Or how to do a dirty deed with IE’s own quirks

Okay, so I admit two things. First, I hate MSIE6 with a passion; IE7 isn’t much better; IE8 is an improvement (unless it’s in quirks mode, but let’s not talk about that). Second, I came upon this after my initial searching turned up nothing. Once I got this trick to work, I was convinced this shouldn’t work and that there had to be a better way of doing it. So, I did a little more digging and then stumbled upon the very last response to a similar predicament on Stack Overflow. The poster obviously didn’t check their reply, because two fragments that look like they should have had example code are blank. It’s worth reading, though, and it gave me comfort in knowing that someone else was doing the same naughty things I was!

Either way, it didn’t matter–I figured out a separate way to trick MSIE without having to litter the page with new CSS classes or make any unusual modifications to the DOM. Better yet, my solution gives you some programmatic control. It does rely on a similar trick, however, and should probably be taken with a grain of salt. Of course, there’s about a dozen different ways you could do this, including many more that others have undoubtedly pointed out over the years (the earliest reference I’ve found in my searches goes back to 2008, but good luck finding them through Google).

Here it is:

<script type="text/javascript">
var ie6 = false;
$(document).ready(function(){
    // Do your stuff here.
 
    if (ie6) {
        // Do IE6-specific stuff here.
    }
});
</script>
<!--[if IE 6]>
<script type="text/javascript">
ie6 = true;
</script>
<![endif-->

Obligatory Disclaimer

Obviously, this isn’t the best solution. If you’re having to do weird things specifically to support a browser that is well on its way out of this world, you’re probably doing it wrong. There probably is a better solution (really!), but I can think of a handful of legitimate use cases where some trick like this is a necessity. For instance: Displaying some fancy code for people still running MSIE6 telling them to upgrade. Maybe even displaying a virtual sympathy card for being a corporate user chained to the dark past… :)

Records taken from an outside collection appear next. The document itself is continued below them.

Relaxed surfaces of InYTe3 (C2/m)

Miller indices refer to the conventional cell with roughly a = 19.2 Å, b = 4.4 Å, c = 9.2 Å, beta = 103.8°. A slab's termination, or an adsorbate's site, needn't be the most stable one. Unless it was free, the lattice is the bulk crystal's, which may come from another functional.

A (20-1) slab (4 In, 12 Te and 4 Y atoms), relaxed in r2SCAN+rVV10 with the first 8 atoms held:
20
Lattice="4.4608 0 0 2.2304 11.4339 0 0 0 27.4181" pbc="T T F"
Te 2.23 1.364 11.841
Te 4.461 5.156 11.97
Te 2.23 9.314 12.071
In 2.23 6.641 12.709
In 2.23 1.22 14.709
Te 4.461 9.981 15.347
Te 4.461 2.704 15.448
Te 2.23 6.497 15.577
Te 4.478 7.848 8.116
Te 2.231 3.661 8.274
Te 4.462 0.043 8.466
In 2.251 6.316 8.81
Y 4.461 2.538 10.095
Y 4.462 10.235 10.145
Y 4.461 5.323 17.323
Y 2.229 9.06 17.273
In 2.21 1.545 18.608
Te 4.459 7.818 18.952
Te 2.23 4.2 19.144
Te 4.443 0.013 19.303

A (20-1) slab (4 In, 12 Te and 4 Y atoms), relaxed in r2SCAN+rVV10 with the first 10 atoms held:
20
Lattice="4.4608 0 0 2.2304 11.4339 0 0 0 27.4181" pbc="T T F"
Te 4.478 7.848 6.866
Te 2.231 3.661 7.024
Te 4.462 0.043 7.216
In 2.251 6.316 7.56
Y 4.461 2.538 8.845
Y 4.462 10.235 8.895
Te 2.23 1.364 10.591
Te 4.461 5.156 10.72
Te 2.23 9.314 10.821
In 2.23 6.641 11.459
In 2.227 1.44 13.389
Te 4.457 2.962 13.912
Te 2.226 6.541 14.34
Te 4.457 10.534 14.87
Y 4.456 5.115 16.08
Y 2.227 8.896 16.409
In 2.226 0.83 17.295
Te 2.226 3.608 17.546
Te 4.458 7.529 17.873
Te 2.226 11.133 18.594

A (20-1) slab with CO added as an adsorbate (1 C, 8 In, 1 O, 24 Te and 8 Y atoms), relaxed in r2SCAN+rVV10 with the first 20 atoms held:
42
Lattice="8.9215 0 0 2.2304 11.4339 0 0 0 27.4181" pbc="T T F"
Te 4.478 7.848 6.866
Te 8.939 7.848 6.866
Te 2.231 3.661 7.024
Te 6.692 3.661 7.024
Te 4.462 0.043 7.216
Te 8.923 0.043 7.216
In 2.251 6.316 7.56
In 6.712 6.316 7.56
Y 4.461 2.538 8.845
Y 8.922 2.538 8.845
Y 4.462 10.235 8.895
Y 8.922 10.235 8.895
Te 2.23 1.364 10.591
Te 6.691 1.364 10.591
Te 4.461 5.156 10.72
Te 8.922 5.156 10.72
Te 2.23 9.314 10.821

This has nothing to do with…

…jQuery? Nope, it doesn’t. I’m aware of that. However, because there are so many similar questions (“how do I detect browser X…”) related to jQuery and very few answers that actually provide a working solution that doesn’t include the deprecated $.browser methods, I figured that it couldn’t hurt to write something that has the words “detect,” “ie6,” and “jQuery” all in the same post title.